Still, there were moments:
• On my first flight of the week I sat next to a rather androgynous young man who produces drag queen reviews. I thought he had dreadlocks under his Rasta hat. But it turns out he has long dark hair like Cher.
• I seemed to be seated around a lot of people who were coming from or going to family reunions.
• While sitting on the floor of a departure gate in Charlotte, I noticed a young coed who has "Proceed with Caution" tattooed on the side of her left foot.
• A lady in Chicago came into the departure lounge complaining about the indignity of being asked to walk through the full-body scanner. I thought she was just a little too upset over nothing. This feeling was confirmed when she sat in the row behind me on the plane and complained about how everyone and everything in her life is letting her down. (I wanted to turn around and tell her to get a life.)
• The St. Louis airport looks like a giant hand reached down from the sky and shook all of the glass out of the windows. There’s enough plywood over windows and skylights to make you think you’re in a bombed out city. Turns out the airport took a direct hit from a tornado not long ago.
• Every plane I was on was full and every plane was full of the kinds of summer family travelers who greet every aspect of air travel as a new and exciting experience (and slow down lines while they call their friends back home to tell them about these new and exciting experiences). "Can you believe it, Hazel?” one lady shouted into her phone. “They have Cinnabons right here at the airport where you could buy one if you were waiting for a plane. What’ll they think of next?”

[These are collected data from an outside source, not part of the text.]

DFT results

When PbAg2GeO4 in I222 (pressurized to 16 GPa) is calculated with r2SCAN meta-GGA, the longest distance from Ag to its first shell of neighbours is 2.227 Å and the change in volume is -12.15 %.
We ran r2SCAN meta-GGA on LaCuAg3Si2 in Amm2 (ε_biax = -1.5% in the (001) plane) and found that its longest distance from Ag to its first shell of neighbours is 2.966 Å and its strain normal to the (001) plane is 1.813 %.
When Ag2O3 in Fdd2 (ε_biax = +1% in the (100) plane) is calculated with r2SCAN meta-GGA, the longest distance from Ag to its first shell of neighbours is 2.047 Å and the strain normal to the (100) plane is -0.742 %.
When CuAg5Sn2 in Pm (under uniaxial strain of -1% in the [001] direction) is calculated with r2SCAN meta-GGA, the longest distance from Ag to its first shell of neighbours is 3.054 Å.
When RhAgCu5Al in Pmm2 (+3.38% [010]/[001] shear strain) is calculated with r2SCAN meta-GGA (remark: doubtful), the longest distance from Ag to its first shell of neighbours is 2.746 Å.
When Au8Ag3 in C2/m (ε_biax = -3% in the (001) plane) is calculated with r2SCAN meta-GGA, the longest distance from Ag to its first shell of neighbours is 3.048 Å and the strain normal to the (001) plane is 4.992 %.
We ran r2SCAN meta-GGA on Ag5Sn2 in P-1 (ε_biax = +0.8% in the (010) plane) and found that its longest distance from Ag to its first shell of neighbours is 3.193 Å and its strain normal to the (010) plane is -1.013 %.
When Ag2GeS3 in Cc (ε_biax = -1.5% in the (001) plane) is calculated with DFT (PBEsol), the longest distance from Ag to its first shell of neighbours is 2.548 Å and the strain normal to the (001) plane is 1.579 %.
We ran r2SCAN meta-GGA on Ni12AlAgCu2 in P-1 and found that its longest distance from Ag to its first shell of neighbours is 2.583 Å.
When AgF2 in Cmce (ε_biax = +0.5% in the (010) plane) is calculated with r2SCAN+D3(BJ), the longest distance from Ag to its first shell of neighbours is 2.084 Å and the strain normal to the (010) plane is -0.445 %.
We ran DFT (PBEsol) on AgFeSnSe4 in Imma (ε_biax = +1% in the (001) plane) and found that its longest distance from Ag to its first shell of neighbours is 2.604 Å and its strain normal to the (001) plane is -1.231 %.
When Ag3PSe4 in Pmn21 is calculated with r2SCAN meta-GGA, the longest distance from Ag to its first shell of neighbours is 3.249 Å.
We ran HSE06 hybrid DFT on CsRbAg6Te4 in C2/m (under uniaxial strain of +1.6% in the [001] direction) and found that its longest distance from Ag to its first shell of neighbours is 3.141 Å and its mean transverse strain is -0.626 %.
When Ru4Cu3Ag2 in Imm2 (pressurized to 6 GPa) is calculated with r2SCAN meta-GGA, the longest distance from Ag to its first shell of neighbours is 2.808 Å and the change in volume is -2.727 %.
When CoAg2Ni6Cu6 in Fmm2 is calculated with DFT (PBEsol), the longest distance from Ag to its first shell of neighbours is 2.703 Å.
When Ag4Au5Zn in P2/m (under uniaxial strain of -0.5% in the [100] direction) is calculated with r2SCAN meta-GGA, the longest distance from Ag to its first shell of neighbours is 3.088 Å.
When La2Pt3Ag3 in Amm2 (ε_biax = +3.6% in the (001) plane) is calculated with r2SCAN meta-GGA, the longest distance from Ag to its first shell of neighbours is 3.432 Å and the strain normal to the (001) plane is -5.632 %.
When Ag4Au4Al in Cm (ε_biax = -1% in the (001) plane) is calculated with r2SCAN meta-GGA, the longest distance from Ag to its first shell of neighbours is 2.982 Å and the strain normal to the (001) plane is 1.652 %.
We ran DFT (PBEsol) on Au8AgSn2 in C2/m (under uniaxial strain of -1% in the [100] direction) and found that its longest distance from Ag to its first shell of neighbours is 2.930 Å and its mean transverse strain is 0.398 %.
When Pd4Ag5 in C2/m (ε_biax = +0.75% in the (001) plane) is calculated with r2SCAN meta-GGA, the longest distance from Ag to its first shell of neighbours is 2.867 Å and the strain normal to the (001) plane is -0.883 %.
We ran r2SCAN meta-GGA on RbAg3I6 in Cmmm (pressurized to 3 GPa) and found that its longest distance from Ag to its first shell of neighbours is 2.972 Å and its change in volume is -11.21 %.
We ran r2SCAN meta-GGA on Ag2ZnSiSe2Te2 in C2 (under uniaxial strain of +1% in the [100] direction) and found that its longest distance from Ag to its first shell of neighbours is 2.768 Å and its mean transverse strain is -0.387 %.
We ran r2SCAN meta-GGA on Ni2AgCu6Sn3 in Imm2 (pressurized to 10 GPa) and found that its longest distance from Ag to its first shell of neighbours is 2.735 Å and its change in volume is -6.148 %.
When Ag2InSeS2 in Cc (ε_biax = +2% in the (001) plane) is calculated with r2SCAN meta-GGA, the longest distance from Ag to its first shell of neighbours is 2.631 Å and the strain normal to the (001) plane is -2.188 %.
We ran HSE06 hybrid DFT on AgSbS2 in Pnma (ε_biax = +1% in the (010) plane) and found that its longest distance from Ag to its first shell of neighbours is 2.615 Å and its strain normal to the (010) plane is -0.597 %.
We ran HSE06 hybrid DFT on RaAg2SiS4 in I222 and found that its longest distance from Ag to its first shell of neighbours is 2.484 Å.
We ran r2SCAN meta-GGA on Ag3HfF7 in Cm (under uniaxial strain of -1.2% in the [100] direction) and found that its longest distance from Ag to its first shell of neighbours is 2.952 Å and its mean transverse strain is 0.524 %.
We ran HSE06 hybrid DFT on Ag2SnSSe2 in Cmc21 and found that its longest distance from Ag to its first shell of neighbours is 2.715 Å.
We ran HSE06+D3 on AgAuCl4 in C2/m (+4.5% uniaxial strain along [001]) and found that its longest distance from Ag to its first shell of neighbours is 2.696 Å and its mean transverse strain is -1.187 %.
When LiAgAl2Sn2Se8 in Imm2 (under uniaxial strain of +1.5% in the [001] direction) is calculated with r2SCAN meta-GGA, the longest distance from Ag to its first shell of neighbours is 2.616 Å and the mean transverse strain is -0.571 %.
We ran r2SCAN meta-GGA on Ag4Al3GaTe8 in Cm (under uniaxial strain of -1.5% in the [001] direction) and found that its longest distance from Ag to its first shell of neighbours is 2.833 Å and its mean transverse strain is 0.495 %.
We ran r2SCAN meta-GGA on Ag2ZnSiO4 in Pc (ε_biax = +1.5% in the (010) plane) and found that its longest distance from Ag to its first shell of neighbours is 2.530 Å.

• One of my seatmates, a young man in a serious suit, conducted a painful passive aggressive phone conversation with his wife, at one moment telling her how worthless she is and the next telling her how much he loves her. (I wanted to smack him, too.)
• Delta clearly isn’t the great airline it used to be.
• On the flight from St. Louis to Cincinnati, a young boy who cried when his mother put him on the plane to go spend the summer at his father’s thought he’d died and gone to the coolest heaven when a teenager with a Mohawk haircut sat down beside him.
• A lady on the final flight to Norfolk could not understand why the flight attendant on the little regional jet would not instruct the pilot to call ahead to her sister in Portsmouth to meet her at the airport with a shoe “since I done blown out this one.”